**Problem:**
Using the data beneath this instruction, retype only the lines from the one that contains "theoretical electronic band gap: 5.85 eV" down to the one that contains "PBE+D3 results", both included, exactly as they appear.

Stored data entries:

Calculated properties

## ordered BaZr$_{0.5}$Ti$_{0.5}$O$_{3}$ [Fm-3m], P = 10 GPa
DFT (LDA) results
theoretical electronic band gap: 2.36 eV
observed: BaZr0.5Ti0.5O3 (alloy, Pm-3m) at ambient pressure: band gap 3.3 eV (diffuse reflectance)

## Fe2P-type barium dichloride
hybrid DFT (HSE06) results
theoretical electronic band gap: 5.85 eV

## aurous iodide (AuI) [F-43m]
hybrid DFT (HSE06) results
theoretical electronic band gap: 0.23 eV

## ordered Mg$_{0.25}$Cd$_{0.25}$Zn$_{0.5}$Se [Pm]
DFT (PBE) results
theoretical electronic band gap: 1.32 eV

## Si$_{8}$C$_{7}$Ge [P3m1], P = 2 GPa
rev-vdW-DF2 results
theoretical electronic band gap: 0.00 eV

## ordered Si$_{0.5}$Ge$_{0.5}$ [I-4m2]
GW (G0W0 from PBE) results
theoretical electronic band gap: 0.93 eV
observed: Si0.5Ge0.5 (alloy, amorphous): optical gap 1.45 eV (film, hydrogenated a-Si,Ge:H, about 50 at.% Ge, glow discharge, Tauc plot)

## fluorite-type nickel disilicide, +2.4% axial strain along [001] at fixed cross-section
DFT (PBE) results
theoretical electronic band gap: 0.00 eV

## ZrWMo$_{4}$N$_{6}$ [P3m1], +1.5% uniaxial deformation along [1-100]
DFT (PBEsol) results
theoretical electronic band gap: 0.00 eV

## chalcopyrite CGSe, -1.2% (001) biaxial strain
PBE+D3 results
theoretical electronic band gap: 0.25 eV
observed: unstrained CuGaSe2 (I-42d): band gap 1.63 eV

## InBN$_{2}$ [P3m1]
GW (G0W0 from PBE) results
theoretical electronic band gap: 1.56 eV

## cubic strontium difluoride, +1.2% (110) biaxial strain
DFT (LDA) results
theoretical electronic band gap: 6.54 eV

## ZnSn$_{3}$O$_{4}$ [I4mm]
PBE+D3(BJ) results
theoretical electronic band gap: 1.29 eV

## LuBiO$_{3}$ [I4/mcm]
DFT (PBE) results
theoretical electronic band gap: 0.00 eV

## ordered PbZnS$_{0.5}$Se$_{1.5}$ [Pm]
revPBE results
theoretical electronic band gap: 0.43 eV

## Se3Cl2 [P21/c], -2.4% uniaxial strain along [100]
DFT (LDA) results
theoretical electronic band gap: 1.51 eV

## Sr$_{6}$Ru$_{2}$ZnO$_{12}$ [C2/m]
DFT (PBEsol) results
theoretical electronic band gap: 0.00 eV

## Ca2ZrTiO6 [P4/mmm]
DFT (PBE) results
theoretical electronic band gap: 1.70 eV

## molybdenum(IV) telluride (MoTe$_{2}$), sheet, +0.5% in-plane biaxial strain
hybrid DFT (HSE06) results
theoretical electronic band gap: 1.50 eV

## cesium hexabromostannate(IV) (Cs$_{2}$SnBr$_{6}$) [Fm-3m], at the lattice parameters of Cs$_{2}$SnI$_{6}$
hybrid DFT (HSE06) results
theoretical electronic band gap: 2.83 eV

## ordered Cd$_{0.75}$Hg$_{0.25}$Te [Pm], -1.5% uniaxial deformation along [010]
HSE06@PBE results
theoretical electronic band gap: 0.85 eV
observed: Cd0.75Hg0.25Te (alloy, F-43m): optical gap 1.15 eV (film, electrodeposited as x = 0.72, annealed at 300 C with Hg loss, optical absorption)

## ordered Ti$_{0.5}$Zr$_{0.5}$O$_{2}$ [R-3m]
DFT (LDA) results
theoretical electronic band gap: 1.69 eV
observed: Ti0.5Zr0.5O2 (alloy, Pbcn): band gap 3.65 eV (diffuse reflectance at room temperature)

## HfTiO4 [Pc], on the lattice of HfZrO4
DFT (r2SCAN) results
theoretical electronic band gap: 3.18 eV
observed: HfTiO4 (orthorhombic, Pbcn): optical gap 3.42 eV (nanostructure, nanocrystalline sputtered film, allowed indirect transition, optical transmission)

## lead(II) zirconate (PbZrO$_{3}$) [Amm2], +0.8% (010) biaxial strain
GLLB-SC results
theoretical electronic band gap: 4.82 eV

## Ga2SeS [R3m]
DFT (LDA) results
theoretical electronic band gap: 0.91 eV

DFT results

When MgRuGa (space group #47) is calculated with r2SCAN, the bare Drude plasma energy is 5.18 eV, the smallest principal Drude plasma energy ħω_p is 4.03 eV, the energy of the lowest plasmon mode is 16.30 eV, the plasmonic quality factor −ε1/ε2 at 633 nm is 0.44, the solar absorptance of an opaque sample is 44 % and the VLT (10 nm film) is 50 %.
We ran r²SCAN+rVV10 on Rb2NaLiS2 (space group #72) and found that its energy above the ground-state hull is 11 meV per atom, its cohesive energy Ec is 3.10 eV/atom and its crystallographic density Dx is 2.91 g/cm^3.
When K3Cu2NiF9 (space group #5) is calculated with r²SCAN+U, the number of 2p electrons per fluorine atom in filled states is 5.8 and the centroid of the occupied F 2p PDOS (E_VBM = 0) is -3.14 eV.
We ran r2SCAN on Ca2YMgSe4 (space group P2/m) and found that its reflectivity (450 nm) is 14 %, its reflectivity (550 nm) is 11 %, its reflectivity (633 nm) is 8 % and its reflectivity (650 nm) is 7 %.
When β-AgVO3 (space group #12) is calculated with r2SCAN, the volume is 13.0 A^3/atom. When AgVO3 (C2/c) is measured, the volume is 14.08 Å³/atom (diffraction).
We ran r2SCAN on Sr2CuO2Cl2 (space group #139) and found that its magnetic moment per atom is 0.00 Bohr magnetons per atom.
When Ca3ScHf2As6 (space group #12) is calculated with r2SCAN, the Hf quadrupolar coupling magnitude is 261 MHz and the max. NQR freq. (Hf) is 55.8 MHz.
When La2PtO4 (space group #139) is calculated with r2SCAN, the Pugh's ductility index (B/G) is 2.19, the speed of sound (longitudinal) is 5.19 km s⁻¹, the transverse elastic wave velocity vt is 2.76 km s⁻¹, the average sound velocity is 3.09 km s⁻¹, the Debye temperature θD is 373 K and the minimum lattice thermal conductivity κ_min is 0.98 W/mK.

**Output for this exercise:**
theoretical electronic band gap: 5.85 eV

## aurous iodide (AuI) [F-43m]
hybrid DFT (HSE06) results
theoretical electronic band gap: 0.23 eV

## ordered Mg$_{0.25}$Cd$_{0.25}$Zn$_{0.5}$Se [Pm]
DFT (PBE) results
theoretical electronic band gap: 1.32 eV

## Si$_{8}$C$_{7}$Ge [P3m1], P = 2 GPa
rev-vdW-DF2 results
theoretical electronic band gap: 0.00 eV

## ordered Si$_{0.5}$Ge$_{0.5}$ [I-4m2]
GW (G0W0 from PBE) results
theoretical electronic band gap: 0.93 eV
observed: Si0.5Ge0.5 (alloy, amorphous): optical gap 1.45 eV (film, hydrogenated a-Si,Ge:H, about 50 at.% Ge, glow discharge, Tauc plot)

## fluorite-type nickel disilicide, +2.4% axial strain along [001] at fixed cross-section
DFT (PBE) results
theoretical electronic band gap: 0.00 eV

## ZrWMo$_{4}$N$_{6}$ [P3m1], +1.5% uniaxial deformation along [1-100]
DFT (PBEsol) results
theoretical electronic band gap: 0.00 eV

## chalcopyrite CGSe, -1.2% (001) biaxial strain
PBE+D3 results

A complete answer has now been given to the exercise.